Craziness

Monday, April 28th, 2014

Spandrell talks a bit about craziness — starting with Randall Collins’ thoughts on how Jesus “threw out the demons” possessing the mentally ill:

Part of most critiques of modernity is the idea that modern people are especially dysfunctional, that modern life is unnatural and dehumanizing, and that people today are full of mental issues which were unknown to our more wholesome ancestors.

Well what if that’s completely wrong? I have relatives not very far removed from a medieval peasant lifestyle, and while they are free of many of the psychological ills of modern people (they don’t get depressed, they are not lazy nor obsessed about minutiae, and gender roles are crystal clear), but I wouldn’t say they are all models or psychological wholesomeness. They drink copiously, are often irritable, non cooperative, and act in their own selfish interest without the slightest sign of introspection.

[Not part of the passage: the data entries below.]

Task: estimate the CHGNet 0.3.0 (machine-learned potential) result for MnNbO₄ (space group P2/c) (remark: not the ground state).
Answer: V/N 11.5 Å³/atom

Task: estimate the SevenNet-0 (machine-learned potential) result for TaNb₅C₆ (space group P-6) ((0001) plane strained biaxially by -2%).
Answer: V/N 12.1 Å³/atom

Q: What does DFT (r2SCAN) give for face-centered cubic Pd?
A: The V/N is 15.0 Å³/atom.
In experiments on it, the volume is 14.75 Å³/atom (diffraction).

Task: estimate the DFT (r2SCAN) result for open-framework Si (Si24) (space group Cmcm).
Answer: Voigt–Reuss–Hill shear modulus 52.84 GPa, Hill Young's modulus EH 131.3 GPa, ν (Hill average) 0.242, Vickers hardness HV from an empirical formula 7.980 GPa and longitudinal acoustic velocity (polycrystalline average) 8.494 km s⁻¹
When Si (Fd-3m) is measured, the shear modulus is 65 GPa, the Vickers hardness is 11.7 GPa (175 g load) and the longitudinal speed of sound is 8600 m/s. When Si (phase not stated) is measured, the Young's modulus is 160 GPa (membrane material) and the Poisson's ratio is 0.22 (isotropic average).

Q: What does RPBE give for B1 NaBr (P = 6 GPa)?
A: The V/N is 23.7 Å³/atom.
Experimentally, NaBr (Fm-3m) at ambient pressure has a volume of 26.65 Å³/atom (305 K, diffraction).

Task: estimate the hybrid DFT (HSE06) result for a two-dimensional (2D) nanosheet of MoSeTe (biaxial in-plane strain ε = +1.5%) (remark: doubtful).
Answer: E_vac − E_CBM 4.33 eV

Q: What does DFT (PBEsol) give for ordered Ba₀.₅Sr₀.₅Hf₀.₅Ti₀.₅O₃ (space group P4/nmm)?
A: The elastic stiffness c33 is 345.8 GPa and the elastic stiffness c44 is 99.13 GPa.

Task: estimate the DFT (PBEsol) result for ordered Hf₀.₅Ti₀.₅B (space group Pmc2₁) (-1% strain applied along the [100] axis).
Answer: V/N 11.5 Å³/atom

Q: What does rev-vdW-DF2 give for Hf₃SSe₅ (space group R3)?
A: The hole conductivity effective mass (directional harmonic mean) is 0.303 m_e.

Task: estimate the DFT (r2SCAN) result for In₂AuSb₃ (space group Imm2).
Answer: E_f -0.06 eV atom⁻¹

Q: What does PBE+D3(BJ) give for BiTaC₂ (space group R3m) (remark: doubtful: the cell is unstable against strain in DFT)?
A: The elastic stiffness c11 is 203.8 GPa, the elastic stiffness c12 is 84.12 GPa, the elastic stiffness c13 is 17.21 GPa, the elastic stiffness c33 is 53.35 GPa and the elastic stiffness c44 is -13.41 GPa.

Q: What does DFT (PBEsol) give for PbSi₃C₂Ge₂ (space group Cm)?
A: The near-Fermi-level density of states (DOS, window half-width ≈ 0.2 eV) is 0.241 states/eV per atom.

Q: What does SevenNet-l3i5 (machine-learned potential) give for ordered Zr₀.₅Ti₀.₅O₂ (space group I-4m2) (uniaxially strained by +1% along [110], zero transverse strain)?
A: The strain energy per atom is 1.006 meV per atom and the axial stress under uniaxial loading (tensile positive) is 2.410 GPa.

Q: What does MACE-MPA-0 (machine-learned potential) give for TlTaO₄ (space group Cmc2₁) ((001) plane strained biaxially by +1.6%)?
A: The strain energy per atom is 5.095 meV per atom and the average in-plane stress (tensile positive) is 3.530 GPa.

Task: estimate the GFN1-xTB (tight binding) result for GeSi₅ (space group Cm) ((001) plane strained biaxially by -1.2%).
Answer: strain energy per atom 3.275 meV per atom and average in-plane stress (tensile positive) -1.851 GPa

Task: estimate the DFT (LDA) result for Cd₄NiSe₅ (space group R3m) (P = 2 GPa).
Answer: near-Fermi-level density of states (DOS, window half-width ≈ 0.2 eV) 0.299 states/eV per atom, spin polarisation in the vicinity of the Fermi level -7.47 % and largest atomic spin magnetic moment 0.551 Bohr magnetons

Calculated properties

Task: estimate the SG4 result for the (010) facet of Hg2CdS2Se [Cmc21] (slab thickness = 3.6 Å).
Answer: conduction band minimum below the vacuum level 4.09 eV

Q: What does HSE06 give for low-pressure Mg3BN3?
A: The computed largest spacing between adjacent energy levels near the Fermi level is 2.513 eV and the computed electronic gap between occupied and empty levels is 2.513 eV.

Task: estimate the r2SCAN result for the (10-10) surface of delafossite AgAlO2 [R-3m] (6.7 Å film).
Answer: surface formation energy 2.65 J m⁻²

Q: What does r2SCAN give for KRb2Tl3I6 (potassium rubidium thallium iodide) [C2/m] (remark: doubtful)?
A: The directionally averaged hole effective mass (harmonic mean) is 1.289 m_0.

Task: estimate the r2SCAN result for the Zr-Ti-Ir compound Zr5TiIr2 [P-4m2].
Answer: formation energy -0.48 eV/atom

Task: estimate the SOGGA result for Al replacing Mo (Al_Mo) in CrV2MoO6 (chromium vanadium molybdenum oxide) [R3] (site fraction 1/4) (remark: not the ground state; doubtful).
Answer: net spin magnetisation per cell 19 μB and maximum local spin moment 2.649 μB

Task: estimate the TM result for a neutral K monovacancy (VK) (9-fold site) in KTaS5 (potassium tantalum sulfide) [P21/c] (relative to the pure elements, supercell of 56 atoms) (remark: doubtful: it includes the strain energy of another functional's geometry).
Answer: E_form 3.66 eV

Task: estimate the LAK result for K2CuCoH6 (potassium copper cobalt hydride) [P-3m1].
Answer: computed band gap 1.65 eV

Q: What does TM give for the (110) surface of Ru2IrSi3 [P4/mmm] (10.4 Å film) (remark: doubtful: it includes the strain energy of another functional's geometry)?
A: The surface formation energy is 1.42 J m⁻².

Task: estimate the WC result for a neutral Pd monovacancy (VPd) (5-fold site) in La-Pd-In-Sn compound La2Pd3InSn4 [P-4m2] (supercell of 30 atoms).
Answer: electronic DOS in a window of about ±0.4 eV centered on the Fermi energy 0.465 states/eV per atom

Task: estimate the optPBE-vdW result for Ag5Cu4 [Fmmm].
Answer: electronic DOS in a window of about ±0.2 eV centered on the Fermi energy 0.277 states/eV per atom

Task: estimate the PBEsol result for TaSc4PN4 [Immm].
Answer: formation energy -1.69 eV/atom

Q: What does HSE12 give for a neutral Sn monovacancy (VSn) in Zr6Sn2O (zirconium tin oxide) [P4/mnc] (supercell of 36 atoms)?
A: The electronic DOS in a window of about ±0.4 eV centered on the Fermi energy is 0.511 states/eV per atom.

Q: What does rVV10 give for Sb replacing Se (SbSe) (site 1 of 9) in Hf5Se9Te [P3m1] (site fraction 1/27)?
A: The substitutional energy is 2.54 eV.

Q: What does HISS give for a neutral Si interstitial in SrRh4Si3 [P4/mmm] (32-atom cell)?
A: The electronic DOS in a window of about ±0.4 eV centered on the Fermi energy is 0.259 states/eV per atom.

Task: estimate the r2SCAN+SOC result for Hf6Sb2As [P-62m].
Answer: electronic DOS in a window of about ±0.2 eV centered on the Fermi energy 0.768 states/eV per atom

Then there are the crackpot-ish yet infinitely interesting theories of psychohistory and the bicameral mind. Julian Jaynes’ bicameral mind hypothesis said that ancients before the Bronze Age collapse had underdeveloped language skills which made their executive function manifest itself as external voices which commanded to do things, so strictly speaking the ancients weren’t conscious, i.e. self-aware. No internal dialogue in the old books.

Psychohistory is the theory of Lloyd deMause, who noted that many ancient civilizations, if not all of them at some point, practiced ritual child sacrifice, and even after that stopped, infanticide was common until not that long ago. Well imagine being a kid in those circumstances. Seeing your little friends being killed in scary altars, and your parents referring to you as a burden, with dad and mom often fighting over whether they should just throw you into the river once and for all, that’s likely to mess you up in the head. Even if they don’t end up killing you to save some shekels, you’ve either been a candidate for an early death, or seen your friends killed. And those traumatized children eventually grow up to become the adults. Chechar has great stuff on how that applied to the Aztecs, which were big on killing children on stone pyramids.

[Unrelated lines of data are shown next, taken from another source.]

stannite-type Cu₂FeGeSe₄; r2SCAN; asymptotic Curie temperature: -118 K
clinopyroxene CaCoO₆Si₂; HSE06; calculated direct band gap: 4.76 eV
GaHf₄Si (P4/mcc); r2SCAN; real part of the dielectric function at 633 nm: 2.9; Im(ε) at 633 nm: 14
NbNi₅O₂₄P₆ (R3); r²SCAN+U; calculated direct band gap: 0.42 eV
AgAu₂Mg₄ (R3̄m); r2SCAN; unscreened Drude ħω_p: 6.07 eV; minimum unscreened plasma energy over polarizations: 5.08 eV; lowest plasmon energy: 8.36 eV; −ε1/ε2 at 633 nm: 1.5; solar energy absorption of an opaque layer: 23 %; daylight transmittance of a 10 nm film: 33 %
Ge₂K₂Se₅ (P2₁/m); r²SCAN+SOC; valence-band spin-splitting energy: 0.00 meV; linear-in-k valence-band spin-splitting parameter: 0.00 eV Å; spin-splitting energy ΔE (CB): 0.00 meV; spin-splitting coefficient α for conduction electrons: 0.00 eV Å
Ga₂Sn₂Sr₃ (Immm); r2SCAN; atomic volume: 31.0 Å³ per atom
BaPtAuSb2 (P21/m); r²SCAN+rVV10; volume-normalised absorption cross-section of a small spherical particle in water over 400–700 nm: 19 μm²/μm³; volume-normalised absorption cross-section of a small spherical particle in water over 700–1350 nm: 7.9 μm²/μm³
BaCr(PO4)2 (P-3); HSE06; calculated VBM–CBM gap: 2.00 eV
BeTe₂Zn (Cm); r²SCAN+rVV10; closest Be–Te contact distance: 2.43 Å; closest Zn–Te contact distance: 2.61 Å
AgFeGa (P4/nmm); r2SCAN; atomic volume: 14.5 Å³ per atom
Ge₃InPt₄Sr₂ (P4̄m2); r2SCAN; bandgap calculated with spin–orbit coupling (SOC): 0.00 eV
La2AlGe3 (Pmm2); r2SCAN; average partial charge on lanthanum by Bader partitioning: 1.42 e; average partial charge on aluminum by Bader partitioning: 0.89 e; average partial charge on germanium by Bader partitioning: -1.24 e
NdO₂SeSm (P3m1); r2SCAN; VB1–VB2 splitting: 0.00 eV
Ag₅Sr₅Zn₂ (C2/m); r2SCAN; imaginary part of the interband dielectric function at 3 eV: 3.9; imaginary part of the interband dielectric function at 5 eV: 2.4
AgBa₅Mg₄ (P4/mmm); r2SCAN; atomic volume: 40.3 Å³ per atom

Computed values

With transition-state theory on r2SCAN+rVV10, we obtain for the reaction Mo(CO)6 → Mo(CO)5* + CO at a full inhibitor layer of trimethoxy(phenyl)silane (bound by SiPh(OMe)3 + H* → SiC8H11O2* + CH4O; 2.1 per nm²) on amorphous SiO2 with 4.1×10¹⁴ OH/cm² (in-plane cell area 1.45 nm², pressure of the gas 10 Pa) (remark: not checked against measurements; from a constrained structure, not a true saddle; one patch of a glass that a learned potential made; the slab has a lower form; with estimated vibrations) a lg(r_net / s⁻¹) per site, competing pathways excluded, T = 150 °C of -15.0, a lg(r_net / s⁻¹) per site, competing pathways excluded, T = 250 °C of -12.2 and a lg(r_net / s⁻¹) per site, competing pathways excluded, T = 350 °C of -10.3.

For better or worse though, Julian Jaynes’ theories on the origin of language were disproved. And a casual reading of deMause tells you the guy is full of shit, and quite disturbed himself. Yet you don’t need a new encompassing theory of history to feel that maybe our ancestors weren’t as well adjusted as we may think. Going back to Jesus, Randal Collins seems to have read Rodney Stark’s The Rise of Christianity, which basically explains the growth of Christianity because urban life in the Roman Empire sucked so incredibly bad that the little niceties that Christians did for each other (giving water to sick people) produced such a difference on fertility and mortality rates that starting with 12 dudes, after 300 years they outgrew everyone else.

Certainly the Palestine of the days of Jesus wasn’t a very rational place. Lots of prophets in the streets, predicating their crap, some better than others. And people actually stopped and listened to them! Collins makes a convincing case for Jesus being an unprecedented charismatic genius, but there were many other preachers in Rome at the time, presumably not as good as Jesus, but still managed to get following.

And don’t go that far. Stay in 19th century America. Certainly there was something wrong in the head with the people that followed Joseph Smith? Or all those who joined the wacky communes mushrooming all over New England? What about the huge followings people like Marx or Freud got? Freud was kinda like the original Yudkowsky. Making people mad while claiming to fix madness, running a cult about not running a cult. One day they’ll call them the Ironic Intellectuals.

Comments

  1. Aretae says:

    “Freud was kinda like the original Yudkowsky.” — Wow.